Economic outlook: shaken but not stirred
In many respects, Asia’s economies appear well placed to avoid the worst of the financial crisis. Most countries have current account surpluses, government debt levels are relatively low and fiscal positions are in surplus or modest deficit (aside from India and Malaysia). Central banks in Asia have built huge foreign exchange reserves; in just six years China’s reserves have grown from US$300 billion to US$2 trillion.
With the exception of Korea there is little evidence of excessive borrowing by households. This means that consumer de-leveraging and rising savings are unlikely to be anywhere near as severe as developed countries.
Pease explains that at the time of the last Russell Barometer the consensus was that Asia could achieve 6% growth in 2009 broadly in line with the 10-year average. The forecast now is 4% which if achieved would be the weakest growth outcome since 2001. Even so, this is a more optimistic outlook than for the US where forecasters expect the deepest recession since 1982.

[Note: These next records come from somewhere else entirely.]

Relaxed point defects in SnMg30Te32 (P-43m)

Each is one defect in a periodic cell, named by the atoms that it adds and removes. Nearby atoms may have rearranged, and its site needn't be the most stable one. Unless it was free, the lattice is the bulk crystal's, which may come from another functional.

One interstitial Ag atom (AgMg30SnTe32, net moment 1 μB), relaxed in r2SCAN+rVV10 with the lattice free:
64
Lattice="12.9024 0 0 0 12.9024 0 12.9024 12.9024 12.9024" pbc="T T T"
Mg 9.597 3.28 0.04
Mg 3.254 9.623 0.04
Te 8.028 1.609 1.606
Te 4.818 4.844 1.622
Te 11.268 4.849 1.606
Te 8.033 8.059 1.622
Te 14.486 8.054 1.606
Te 4.823 11.294 1.606
Te 14.569 1.692 1.689
Te 11.185 11.211 1.689
Mg 6.453 3.256 3.252
Mg 12.834 3.28 3.277
Mg 9.621 6.424 3.252
Mg 16.132 6.479 3.252
Mg 6.398 9.647 3.252
Mg 12.92 9.623 3.277
Mg 9.597 12.946 3.277
Mg 16.157 12.86 3.277
Te 8.042 4.835 4.832
Te 14.502 4.844 4.841
Te 11.252 8.059 4.841
Te 17.712 8.068 4.832
Te 8.033 11.278 4.841
Te 14.486 11.294 4.845
Te 11.268 14.512 4.845
Te 17.721 14.528 4.841
Mg 12.877 6.452 6.448
Ag 19.328 6.452 6.448
Mg 16.132 9.647 6.42
Mg 12.877 12.903 6.448
Mg 19.328 12.903 6.448
Mg 9.621 16.158 6.42
Mg 9.621 9.647 6.476
Mg 16.132 16.158 6.476
Te 14.502 8.059 8.055
Te 20.944 8.068 8.064
Te 11.268 11.294 8.051
Te 17.721 11.278 8.055
Te 14.486 14.512 8.051
Te 20.935 14.528 8.055
Te 11.252 17.747 8.055
Te 17.712 17.738 8.064
Mg 12.834 9.623 9.619
Mg 19.356 9.647 9.644
Mg 16.157 12.946 9.619
Mg 22.499 12.86 9.619
Mg 12.92 16.183 9.619
Mg 19.3 16.158 9.644
Mg 16.132 19.326 9.644
Mg 22.524 19.382 9.644
Te 14.569 11.211 11.207
Te 24.087 14.595 11.207
Te 20.931 11.294 11.291
Te 17.725 14.512 11.291
Te 20.935 17.747 11.275
Te 14.486 17.751 11.291
Te 17.721 20.961 11.275
Te 24.17 20.957 11.291
Mg 19.328 12.903 12.899
Sn 25.779 12.903 12.899
Mg 16.157 16.183 12.856
Mg 19.328 19.354 12.899
Mg 25.779 19.354 12.899
Mg 22.499 22.525 12.856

“Asia’s exposure to the global credit crunch comes mostly through exports and the impact of the crisis on business sand consumer confidence. Financing is less of an issue given the abundance of savings within the region, the ability of banks to fund loans through deposits and the limited exposure of Asian financial institutions to sub-prime debt securities”, says Pease.
The question mark for Asia
The big question mark for Asia is the depth of the export downturn. Pease says that given the fact that trade linkages are likely to be more important than the credit flows for Asia next year, the best guide to the impact on the different countries comes from export exposures. Hong Kong and Singapore, the two most export exposed economies are expected to have the biggest downturns next year. China, India and Indonesia, the economies with more independent domestic demand, are expected to experience relatively milder growth slowdowns.
A view to a rebound
The Russell Asian Barometer summarises by explaining that Asia’s economies are mostly structurally sound and, with the exception of Korea, are unlikely to experience directly the de-leveraging that will constrain the medium term growth prospects across the G-3. The report says Asia’s markets will not recover until the global financial storm abates and investors becoming willing to take on risk once again. When this happens, however, Asia has the potential to be a significant outperformer in the global rebound.
Andrew Pease is an investment strategist for the Russell Investment group. In his role Andrew conducts research on the economy, capital markets, portfolio strategist as well as investor behaviour. He has extensive financial industry experience as an economist, investment strategist, fund manager and central banker.